I woke this morning to ‘March in Michigan’ which is gray/cloudy and sleet a-falling with some crusty snow on the ground. I must remember to wipe the dogs’ paws when they come in from the yard. Father has the temperature in the house quite high which makes a marked contrast to the gelid weather outdoors. I sit across from him; he is wrapped burrito-style in an electric blanket. The man is always cold. He asks me politely what I am doing and I tell him I am writing a blog entry. He then asks how long I have been doing this (2006). His next question is not so easy to answer: ‘why do you keep doing it?”.

It’s a good question, one that has been often on my mind.

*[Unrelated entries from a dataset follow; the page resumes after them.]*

Calculated properties

Li$_{2}$CrF$_{6}$ in P4$_{2}$/mnm, Zn atom occupying a Li lattice site, 1 out of 8 by PBE0 → calculated energy of the lowest unoccupied state relative to the highest occupied state 2.353 eV, total spin magnetic moment of the cell 9 μB, maximum site-projected spin moment 2.574 μB
NaCuZr$_{2}$F$_{11}$ in P$\bar{1}$, neutral F vacancy defect (site 5 of 6), 30-atom cell, chemical potentials of the pure elements by r2SCAN meta-GGA → E$_{f}$ 4.8 eV
Ni$_{7}$GaAs$_{2}$ in I4/mmm, (100)-oriented surface, 7.2 Å thick layer by r²SCAN+rVV10 (remark: doubtful: the cells may differ in a second way, such as a distortion that only some of them made, so their differences needn't come from the stated change) → E$_{surf}$ 1.8 J/m²
Nb$_{2}$Pd in P4/nmm, Ag atom occupying a Pd lattice site, 1 out of 8 by r²SCAN+D3(BJ)-ATM → density of states within about 0.4 eV of the Fermi energy 0.782 states/eV per atom
NbV$_{2}$ in Fd$\bar{3}$m by HISS+SOC (remark: doubtful: the average over energy may be far from the value at the Fermi level itself, and can even change the other way) → density of states within about 0.4 eV of the Fermi energy 0.997 states/eV per atom
V$_{2}$AgO$_{6}$ in P$\bar{1}$, (110)-oriented surface, 9.9 Å thick layer by DFT (PBEsol) → electron affinity χ 6.5 eV
Ba2Ir3O9 in I23 by DFT-LDA → density of states within about 0.4 eV of the Fermi energy 0.565 states/eV per atom
Sc$_{4}$IrCoNi$_{2}$ in R$\bar{3}$m, (11$\bar{2}$0)-oriented surface, 4.4 Å thick layer by HSE06 hybrid DFT → calculated electronic band gap 0.0 eV
HfZrNbN$_{3}$ in P$\bar{6}$m2, neutral N vacancy defect (next to 3 Nb and 3 Zr), 48-atom cell, chemical potentials of the pure elements by r²SCAN+SOC (remark: doubtful: it includes the strain energy of another functional's geometry) → E$_{f}$ 3.4 eV
MgZn2Hg2Se2Te3 in P1 by PET-MAD-S 1.6+D3(BJ) (machine-learned potential) → volume per atom 29 A^3/atom
Li$_{2}$RuBr$_{6}$ in P$\bar{3}$1m, 2D form, N = 2 layers by r²SCAN+D3(BJ)-ATM (remark: doubtful: the run may have ended in a false, metastable or unconverged electronic or spin state) → cleavage energy E$_{cl}$ 0.2 J/m²
ZrSnS4 in Pmn21, sheet, 2 layers by r²SCAN+rVV10 → mean nearest-neighbour (NN) spacing 2.557 angstrom, distance between the outermost atomic planes 8.899 angstrom, avg. interlayer spacing 5.980 angstrom
Hf$_{2}$RhAl$_{3}$ in R$\bar{3}$m, neutral antisite Rh on the Hf sublattice, 24-atom cell, chemical potentials of the pure elements by PET-MAD-S 1.6 (machine-learned potential) → E$_{f}$ -0.1 eV
Mg$_{3}$Sc$_{4}$Ru in P4/mmm, neutral interstitial H atom, 32-atom simulation cell by DFT-LDA → density of states within about 0.4 eV of the Fermi energy 0.876 states/eV per atom
PtPd$_{2}$Ag$_{6}$ in C2/m, (100)-oriented surface, 12.7 Å thick layer by r2SCAN meta-GGA → E$_{surf}$ 1.3 J/m²
Hg$_{3}$STe$_{2}$ in Cmc2$_{1}$, (100)-oriented surface, 13.4 Å thick layer by r²SCAN+SOC (remark: doubtful: it includes the strain energy of another functional's geometry) → E$_{surf}$ 0.1 J/m²
ScTiIrNi in F$\bar{4}$3m, (110)-oriented surface, 4.4 Å thick layer by DFT (PBEsol) → calculated electronic band gap 0.0 eV
BaRuPtO$_{6}$ in P312, neutral O vacancy defect, 27-atom cell, chemical potentials of the pure elements by SevenNet-l3i5 (machine-learned potential) → E$_{f}$ 1.8 eV
CaY8 in I4/mmm, neutral N interstitial, 27-atom cell by r2SCAN meta-GGA → density of states within about 0.4 eV of the Fermi energy 1.540 states/eV per atom
Ni$_{4}$Pt$_{4}$Cu in I4/mmm by DFT (PBEsol) → net magnetization 0.4 Bohr magnetons per atom
RbCl (rubidium chloride) in R3m, S atom occupying a Cl lattice site (site 2 of 2), 12.5% S doping by HSE06 hybrid DFT → calculated maximum gap around the Fermi energy 2.688 eV, calculated energy of the lowest unoccupied state relative to the highest occupied state 2.002 eV, total spin magnetic moment of the cell 1 μB; vs measured: undoped RbCl (rocksalt, Fm-3m): band gap = 8.2 eV (80 K, direct, Γ15(3/2)-Γ1 interband threshold, optical absorption)
La$_{5}$In$_{2}$As in I4/mcm, neutral La vacancy defect (14-fold site), 32-atom cell, chemical potentials of the pure elements by HSE06 hybrid DFT (remark: doubtful: it includes the strain energy of another functional's geometry) → E$_{f}$ 1.4 eV
PdAuSnSb, (11-20) film, about 8 Å thick by r2SCAN meta-GGA → electron work function 4.7 eV
YNiCu, (110) film, about 9 Å thick (on the ordered crystal's own axes), with Au for the outermost Cu by mBEEF → density of states within about 0.2 eV of the Fermi energy 0.607 states/eV per atom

First-principles data

Task: estimate the PBE result for Fe10ScSi2 (Immm).
Answer: energy of formation -0.25 eV/atom

Q: What does optB86b-vdW give for PdPtRu3Si5 (P4mm) (remark: doubtful: it includes the strain energy of another functional's geometry)?
A: The energy of formation is -0.43 eV/atom.

Experiment gives unstrained AgInSe2 (chalcopyrite, I-42d) a density of 5.81 g/cm³ (X-ray).
Q: What does PBEsol give for CuAu-ordered silver indium selenide (ε_biax = +1.5% in the (110) plane)?
A: The lattice constant a is 4.190 Å, the lattice constant c is 6.243 Å, the density is 5.771 g/cm³, the mean distance to the nearest neighbour is 2.610 Å, the shortest distance from Se to its first shell of neighbours is 2.607 Å and the longest distance from Se to its first shell of neighbours is 2.618 Å.

In the lab, unstrained LaNbO4 (monoclinic fergusonite, C2/c) shows a band gap of 4.35 eV (powder, UV-vis diffuse reflectance).
Q: What does HSE06+D3(BJ) give for lanthanum niobate (P-4m2) (cell parameters taken from YNbO4)?
A: The theoretical band gap is 2.52 eV.

In experiments on unstrained MnHg (Pm-3m), the band gap is 0 eV (metallic, no gap).
Task: estimate the LDA (VWN) result for B2 MnHg (+1% axial strain in the [001] direction).
Answer: theoretical band gap 0.00 eV

Q: What does PET-MAD-S 1.6+D3(BJ) (machine-learned potential) give for Sb4SeTe5 (Cm)?
A: The lowest optical phonon at the zone centre (negative if imaginary) is 26.92 cm⁻¹.

Q: What does PBEsol give for TaBiSn2O6 (R-3)?
A: The hole mass (harmonic mean over directions) is 0.554 m_e.

Q: What does PBE+U give for VRbCs2O3 (P2_1/c)?
A: The theoretical gap between filled and empty bands at the mesh's k-points, which can be wider than the band gap (0 if under 0.1 eV) is 0.88 eV.

Task: estimate the PBEsol result for a 2D form of GeWTe3.
Answer: electron affinity 4.27 eV

Q: What does r2SCAN give for SnMnCu2Te4 (I-42m)?
A: The volume is 29.4 Å³/atom.

Task: estimate the PBEsol result for PZT 50/50 (P4mm).
Answer: lattice constant a 5.628 Å, lattice constant c 4.273 Å, density 7.967 g/cm³ and mean distance to the nearest neighbour 2.035 Å

Task: estimate the PBEsol result for Al3PAs2 (P3m1).
Answer: lowest optical phonon at the zone centre (negative if imaginary) 65.32 cm⁻¹, mean electronic relative permittivity 9.108, long-wavelength refractive index (mean over directions) 3.018 and birefringence (extraordinary less ordinary index) -0.002

When unstrained WSi2 (I4/mmm) is measured, the volume is 13.48 Å³/atom (diffraction).
Q: What does PBE give for tetragonal WSi2 (I4/mmm) (-2.25% biaxial strain in the (100) plane)?
A: The volume is 13.3 Å³/atom.

Q: What does PBE give for AlGaY2N4 (Pmm2)?
A: The mean electron mass is 0.60 m_e.

Q: What does PBE0@PBE give for a 2D form of SnPbO2?
A: The theoretical band gap is 4.04 eV.

When RuAl (Pm-3m) is measured, the volume is 13.39 Å³/atom (diffraction).
Task: estimate the PBE result for CsCl-type ruthenium aluminide.
Answer: volume 13.5 Å³/atom

Task: estimate the LDA result for Ga2SnO4 (Ama2).
Answer: volume 14.4 Å³/atom

Task: estimate the PET-OMAD-S (machine-learned potential) result for HfAl2SnO6 (P4/mmm) (at 4 GPa).
Answer: volume 9.8 Å³/atom

Q: What does PET-MAD-S 1.6 (machine-learned potential) give for PbZrO3 (P4mm) (-1.5% biaxial strain in the (001) plane) (remark: without LO-TO splitting)?
A: The top optical phonon is 571 cm-1.

As measured, CuSbSe2 (orthorhombic, Pnma) has an optical gap of 1.05 eV (single crystal, solvothermally grown).
Q: What does GLLB-SC give for příbramite (copper antimony diselenide) (Pnma) (ε_biax = -2% in the (010) plane)?
A: The theoretical band gap is 1.28 eV.

Task: estimate the rev-vdW-DF2 result for GaBP2 (R3m) (-4.5% biaxial strain in the (0001) plane).
Answer: volume 14.9 Å³/atom

Q: What does MS2 give for AuGeN (P6_3mc) (remark: doubtful: it includes the strain energy of another functional's geometry)?
A: The energy of formation is 0.32 eV/atom.

Task: estimate the HSE06 result for SnSi2Ge3 (I-4m2) (ε_biax = +1% in the (001) plane).
Answer: theoretical band gap 0.78 eV

Task: estimate the WC result for FeInO3 (R-3).
Answer: net moment 0.00 μB/atom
At the r2SCAN meta-GGA level, Zr2Pd3Zn2 in C2/m shows a unscreened plasma energy of free electrons of 3.61 eV, a least unscreened plasma energy over polarisations of 3.27 eV, a lowest plasmon of 12.40 eV, a plasmonic quality −ε1/ε2 at 633 nm of 0.04, a sunlight absorbed by an opaque piece of 41 % and a daylight through a 10 nm film of 29 %.
According to r2SCAN meta-GGA, Y2NiGe6 in Cmmm has a unscreened plasma energy of free electrons of 4.72 eV, a least unscreened plasma energy over polarisations of 2.23 eV, a lowest plasmon of 16.14 eV, a plasmonic quality −ε1/ε2 at 633 nm of 0.10, a sunlight absorbed by an opaque piece of 40 % and a daylight through a 10 nm film of 22 %.
At the r2SCAN meta-GGA level, CaZrPt in P4/nmm shows a unscreened plasma energy of free electrons of 3.62 eV, a least unscreened plasma energy over polarisations of 1.98 eV, a lowest plasmon of 2.52 eV, a width of clear window above plasmon of 0.00 eV, a sunlight absorbed by an opaque piece of 53 % and a daylight through a 10 nm film of 36 %.
According to r2SCAN meta-GGA, Y2PdCu3Al4 in P-4m2 has a unscreened plasma energy of free electrons of 5.57 eV, a least unscreened plasma energy over polarisations of 4.71 eV, a lowest plasmon of 14.09 eV, a plasmonic quality −ε1/ε2 at 633 nm of 1.0, a sunlight absorbed by an opaque piece of 33 % and a daylight through a 10 nm film of 46 %.
At the r2SCAN meta-GGA level, Ta5W2 in R-3m shows a unscreened plasma energy of free electrons of 6.49 eV, a least unscreened plasma energy over polarisations of 5.93 eV, a sunlight absorbed by an opaque piece of 35 %, a daylight through a 10 nm film of 26 % and a mean interband ε2 from 800 to 2500 nm of 37.
At the r2SCAN+rVV10 level, Sb5Se8 in F-43m shows a unscreened plasma energy of free electrons of 1.12 eV, a lowest plasmon of 15.82 eV, an interband onset of 0.56 eV, a sunlight absorbed by an opaque piece of 61 %, a daylight through a 10 nm film of 36 % and a mean interband ε2 from 800 to 2500 nm of 6.2.
At the r2SCAN meta-GGA level, Rb3NaPb2F9 in P-3m1 shows a unscreened plasma energy of free electrons of 1.25 eV, a least unscreened plasma energy over polarisations of 0.35 eV, a lowest plasmon of 0.84 eV, an interband onset of 4.07 eV, a width of clear window above plasmon of 3.23 eV and a sunlight absorbed by an opaque piece of 88 %.
At the r2SCAN meta-GGA level, Pd2Pt4Bi in C2/m shows a unscreened plasma energy of free electrons of 3.74 eV, a least unscreened plasma energy over polarisations of 3.24 eV, a lowest plasmon of 21.59 eV, a plasmonic quality −ε1/ε2 at 633 nm of 0.42, a sunlight absorbed by an opaque piece of 31 % and a daylight through a 10 nm film of 19 %.
At the r2SCAN meta-GGA level, Ca7Sb3O2 in I4/mmm shows a unscreened plasma energy of free electrons of 1.97 eV, a least unscreened plasma energy over polarisations of 0.88 eV, a lowest plasmon of 8.88 eV, a sunlight absorbed by an opaque piece of 73 %, a daylight through a 10 nm film of 80 % and a width of hyperbolic range of 0.10 eV.
According to r2SCAN meta-GGA, Zr2Ni in C2/m has a unscreened plasma energy of free electrons of 3.22 eV, a least unscreened plasma energy over polarisations of 2.65 eV, a lowest plasmon of 16.19 eV, a plasmonic quality −ε1/ε2 at 633 nm of 0.10, a sunlight absorbed by an opaque piece of 39 % and a daylight through a 10 nm film of 18 %.
At the r2SCAN meta-GGA level, Zr8N7 in C2/m shows a unscreened plasma energy of free electrons of 3.77 eV, a least unscreened plasma energy over polarisations of 3.45 eV, a lowest plasmon of 15.15 eV, a plasmonic quality −ε1/ε2 at 633 nm of 1.0, a sunlight absorbed by an opaque piece of 29 % and a daylight through a 10 nm film of 32 %.
At the r2SCAN meta-GGA level, Ba2PdCuZn6 in Fm-3m shows a unscreened plasma energy of free electrons of 3.63 eV, a lowest plasmon of 10.54 eV, a sunlight absorbed by an opaque piece of 46 %, a daylight through a 10 nm film of 19 % and a mean interband ε2 from 800 to 2500 nm of 17.
At the r2SCAN meta-GGA level, TaRhPd2 in P4/mmm shows a unscreened plasma energy of free electrons of 3.04 eV, a least unscreened plasma energy over polarisations of 2.95 eV, a lowest plasmon of 9.47 eV, a sunlight absorbed by an opaque piece of 41 %, a daylight through a 10 nm film of 9 % and a width of hyperbolic range of 0.00 eV.
According to r2SCAN meta-GGA, LaZnAsN in R3m has a unscreened plasma energy of free electrons of 3.27 eV, a least unscreened plasma energy over polarisations of 2.63 eV, a lowest plasmon of 2.36 eV, a width of clear window above plasmon of 0.00 eV, a plasmonic quality −ε1/ε2 at 633 nm of 0.28 and a sunlight absorbed by an opaque piece of 60 %.
At the r2SCAN meta-GGA level, Sc5AgZn4 in P4/mmm shows a unscreened plasma energy of free electrons of 4.17 eV, a least unscreened plasma energy over polarisations of 3.74 eV, a lowest plasmon of 12.80 eV, a sunlight absorbed by an opaque piece of 47 %, a daylight through a 10 nm film of 32 % and a width of hyperbolic range of 0.00 eV.
According to r2SCAN meta-GGA, Sr2Ir3AgSb4 in P-4m2 has a unscreened plasma energy of free electrons of 3.96 eV, a least unscreened plasma energy over polarisations of 2.50 eV, a lowest plasmon of 14.71 eV, a plasmonic quality −ε1/ε2 at 633 nm of 0.39, a sunlight absorbed by an opaque piece of 44 % and a daylight through a 10 nm film of 47 %.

After so many years of doing this I often stare at the white screen before me and ask myself what on earth am I doing? What do I have to say anymore, or say in general, when it has all been said before and by countless proper writers, much better than I? Whenever I feel this, which is often, I face the grim realization not only has it all been said before but in much better ways and style. What good are my words and attempts?

So what do you in reaction to this revelation? If you are like me you get up and do things for awhile and later on realize you have no choice but to return to writing. The Muses or somebody like them seem hellbent-determined I keep at it. I find a way to express something or myself, hoping it is decent and maybe someone else will like it too.

I guess that makes me a ‘writer’. No other type would doggedly do this.

Father has fallen asleep listening to some classical music playing softly on the Echo. I can hardly see him wrapped up as he is. He will sleep while I attend to his laundry and prepare his luncheon. Maybe if I am lucky The Muses et. al. will knock me about the head this afternoon with a topic upon which to write. Or maybe they will not. Either way I will return to the keyboard and type out something. I feel I have no choice. This is not a bad thing though. I would feel bad if it were otherwise.